Your instructions ▸ According to the text on Old South Day, what did the local educator's son dress as?

Given text ▸
--- START ---

The students’ research and presentations were excellent, and most were excited about the prospect of presenting their research to the public. Some of the other English classes made posters on topics similar to those researched by my students.

A lot of planning went into the success of Old South Day. We advertised for several weeks in the local newspaper, not only informing the public of the upcoming event and inviting everyone to come, but asking for residents to share their own knowledge with the students by setting up displays and making presentations themselves. We had a local educator who is a Civil War reenactor to volunteer to set up a Civil War camp. He dressed as a rebel and his son dressed as a Union soldier, and they brought antique guns, lanterns, and other equipment used during the war. A local beekeeper came and brought the equipment he uses. The aunt of one of our English teachers volunteered to churn butter and to bring antiques. Our former principal brought his hunting dogs, guns, calls, decoys, and other implements.

We used as many students as we could. One had his father to bring a cow we could milk. Many students had never milked a cow before, and quite a few gave it a try. One student had a neighbor who owns a small covered wagon, and he volunteered to give free rides at the event.

We did not charge admission to Old South Day because we wanted as many people as possible to attend. We invited young children from local day care centers and elementary schools to come through early in the morning. Some of our school’s organizations did set up booths as fund-raisers, selling lemonade, homemade ice cream, watermelon, candy, boiled peanuts, RC colas and Moon Pies. It was a great opportunity for some clubs to make a little money.

The most difficult part of Old South Day was actually scheduling the students to come down to the stadium to see the exhibits. We are on the block schedule, and we needed the first block to set up. All of my students, all English teachers, and some of the students in other classes went to the stadium first block to get the booths and exhibits in place. I had the construction shop make some tall wooden stakes which were driven into the ground at intervals to mark off the exhibits. Signs had been made to put on these stakes so that everyone would know where to set up.

--- END ---

Dataset records ▸
--- START ---

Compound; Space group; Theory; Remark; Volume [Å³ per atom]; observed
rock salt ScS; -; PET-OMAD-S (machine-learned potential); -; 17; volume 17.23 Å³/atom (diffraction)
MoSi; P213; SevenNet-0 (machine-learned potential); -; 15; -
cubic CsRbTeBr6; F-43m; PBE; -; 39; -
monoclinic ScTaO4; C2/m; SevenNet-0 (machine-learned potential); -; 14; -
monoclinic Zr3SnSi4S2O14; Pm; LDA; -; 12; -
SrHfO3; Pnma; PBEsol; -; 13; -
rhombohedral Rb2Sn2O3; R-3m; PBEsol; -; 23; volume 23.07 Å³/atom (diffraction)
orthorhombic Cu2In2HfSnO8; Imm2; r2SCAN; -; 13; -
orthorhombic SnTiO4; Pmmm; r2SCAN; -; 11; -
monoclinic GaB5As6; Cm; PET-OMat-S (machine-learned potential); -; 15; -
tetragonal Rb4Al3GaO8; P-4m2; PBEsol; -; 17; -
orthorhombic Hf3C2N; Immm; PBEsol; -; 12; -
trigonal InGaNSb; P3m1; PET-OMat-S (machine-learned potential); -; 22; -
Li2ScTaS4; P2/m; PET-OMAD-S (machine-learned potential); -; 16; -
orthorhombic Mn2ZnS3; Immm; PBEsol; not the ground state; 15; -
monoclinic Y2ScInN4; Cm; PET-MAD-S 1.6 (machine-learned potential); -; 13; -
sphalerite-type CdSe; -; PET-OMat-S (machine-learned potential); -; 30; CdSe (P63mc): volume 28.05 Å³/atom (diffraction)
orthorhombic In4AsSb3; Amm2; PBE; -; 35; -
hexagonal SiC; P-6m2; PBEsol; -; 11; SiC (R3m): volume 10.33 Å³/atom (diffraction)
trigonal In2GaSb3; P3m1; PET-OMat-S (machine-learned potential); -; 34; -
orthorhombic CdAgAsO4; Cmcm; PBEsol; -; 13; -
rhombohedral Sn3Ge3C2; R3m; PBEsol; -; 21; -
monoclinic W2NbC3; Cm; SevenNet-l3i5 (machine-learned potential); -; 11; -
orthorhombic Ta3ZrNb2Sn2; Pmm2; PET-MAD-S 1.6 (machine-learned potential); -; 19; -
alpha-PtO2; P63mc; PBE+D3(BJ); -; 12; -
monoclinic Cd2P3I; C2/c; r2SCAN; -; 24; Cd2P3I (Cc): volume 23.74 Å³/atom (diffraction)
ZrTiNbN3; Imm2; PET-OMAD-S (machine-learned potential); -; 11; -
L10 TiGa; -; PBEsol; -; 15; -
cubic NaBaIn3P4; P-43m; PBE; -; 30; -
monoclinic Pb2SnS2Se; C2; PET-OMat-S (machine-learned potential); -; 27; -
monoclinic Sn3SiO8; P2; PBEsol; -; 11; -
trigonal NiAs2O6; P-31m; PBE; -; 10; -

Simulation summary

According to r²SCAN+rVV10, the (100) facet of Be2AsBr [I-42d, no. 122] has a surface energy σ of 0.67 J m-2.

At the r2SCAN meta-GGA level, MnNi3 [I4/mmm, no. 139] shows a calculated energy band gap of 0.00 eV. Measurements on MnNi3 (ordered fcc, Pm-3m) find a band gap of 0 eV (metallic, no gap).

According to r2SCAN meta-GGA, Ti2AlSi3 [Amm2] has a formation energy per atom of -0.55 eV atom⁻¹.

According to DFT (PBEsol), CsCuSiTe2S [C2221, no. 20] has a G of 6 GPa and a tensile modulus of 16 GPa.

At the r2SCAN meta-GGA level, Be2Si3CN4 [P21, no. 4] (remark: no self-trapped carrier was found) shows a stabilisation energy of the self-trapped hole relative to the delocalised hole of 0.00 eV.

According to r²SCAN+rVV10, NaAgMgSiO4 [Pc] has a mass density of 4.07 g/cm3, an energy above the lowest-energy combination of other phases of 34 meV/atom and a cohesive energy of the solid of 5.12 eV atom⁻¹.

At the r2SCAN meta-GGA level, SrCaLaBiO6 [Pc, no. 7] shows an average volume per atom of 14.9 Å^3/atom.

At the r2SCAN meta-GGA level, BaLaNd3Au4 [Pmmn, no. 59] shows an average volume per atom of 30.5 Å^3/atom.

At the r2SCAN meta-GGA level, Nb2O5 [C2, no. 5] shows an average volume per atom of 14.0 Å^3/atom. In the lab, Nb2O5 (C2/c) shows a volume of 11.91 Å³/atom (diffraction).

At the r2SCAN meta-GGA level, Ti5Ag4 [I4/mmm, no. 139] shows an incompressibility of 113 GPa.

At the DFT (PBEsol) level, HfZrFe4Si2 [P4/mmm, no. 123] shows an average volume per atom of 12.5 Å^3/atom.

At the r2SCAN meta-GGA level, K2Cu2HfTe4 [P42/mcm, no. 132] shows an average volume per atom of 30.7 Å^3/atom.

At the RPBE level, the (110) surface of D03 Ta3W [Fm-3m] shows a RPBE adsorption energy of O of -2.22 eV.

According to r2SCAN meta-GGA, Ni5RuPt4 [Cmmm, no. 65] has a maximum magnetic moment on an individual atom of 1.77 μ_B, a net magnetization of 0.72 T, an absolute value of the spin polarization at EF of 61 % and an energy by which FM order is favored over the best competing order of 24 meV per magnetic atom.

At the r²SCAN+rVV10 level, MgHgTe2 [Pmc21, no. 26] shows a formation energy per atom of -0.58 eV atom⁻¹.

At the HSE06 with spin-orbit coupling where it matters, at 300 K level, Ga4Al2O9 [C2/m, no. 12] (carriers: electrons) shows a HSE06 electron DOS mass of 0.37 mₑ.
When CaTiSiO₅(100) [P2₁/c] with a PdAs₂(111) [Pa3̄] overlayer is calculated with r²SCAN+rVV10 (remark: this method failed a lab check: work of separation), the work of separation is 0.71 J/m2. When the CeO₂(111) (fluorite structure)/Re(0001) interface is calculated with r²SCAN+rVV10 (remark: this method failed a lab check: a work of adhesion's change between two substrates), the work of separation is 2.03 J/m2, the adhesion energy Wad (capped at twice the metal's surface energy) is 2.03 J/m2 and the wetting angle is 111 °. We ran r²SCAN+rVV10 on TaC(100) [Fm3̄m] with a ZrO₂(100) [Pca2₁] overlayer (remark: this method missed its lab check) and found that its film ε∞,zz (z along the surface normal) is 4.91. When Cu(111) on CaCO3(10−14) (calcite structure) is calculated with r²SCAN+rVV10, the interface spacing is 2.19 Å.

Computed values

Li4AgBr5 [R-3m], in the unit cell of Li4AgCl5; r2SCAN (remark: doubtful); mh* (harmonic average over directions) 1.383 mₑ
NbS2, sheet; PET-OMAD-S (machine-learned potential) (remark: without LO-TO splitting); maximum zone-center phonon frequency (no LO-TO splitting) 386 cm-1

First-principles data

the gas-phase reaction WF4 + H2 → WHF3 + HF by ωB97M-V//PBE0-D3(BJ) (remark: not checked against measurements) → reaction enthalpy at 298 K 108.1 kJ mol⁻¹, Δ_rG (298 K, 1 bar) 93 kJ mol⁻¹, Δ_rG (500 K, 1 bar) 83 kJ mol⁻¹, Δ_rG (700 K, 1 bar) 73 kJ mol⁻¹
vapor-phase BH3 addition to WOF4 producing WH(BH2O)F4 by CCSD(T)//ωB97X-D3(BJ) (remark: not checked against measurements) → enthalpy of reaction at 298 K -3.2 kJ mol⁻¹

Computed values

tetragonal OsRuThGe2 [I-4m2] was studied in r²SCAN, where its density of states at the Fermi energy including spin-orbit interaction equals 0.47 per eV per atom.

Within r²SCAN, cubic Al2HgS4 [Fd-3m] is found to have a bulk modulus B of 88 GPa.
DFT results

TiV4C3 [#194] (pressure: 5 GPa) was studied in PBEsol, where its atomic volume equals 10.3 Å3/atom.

--- END ---

Answer below ▸ A Union soldier.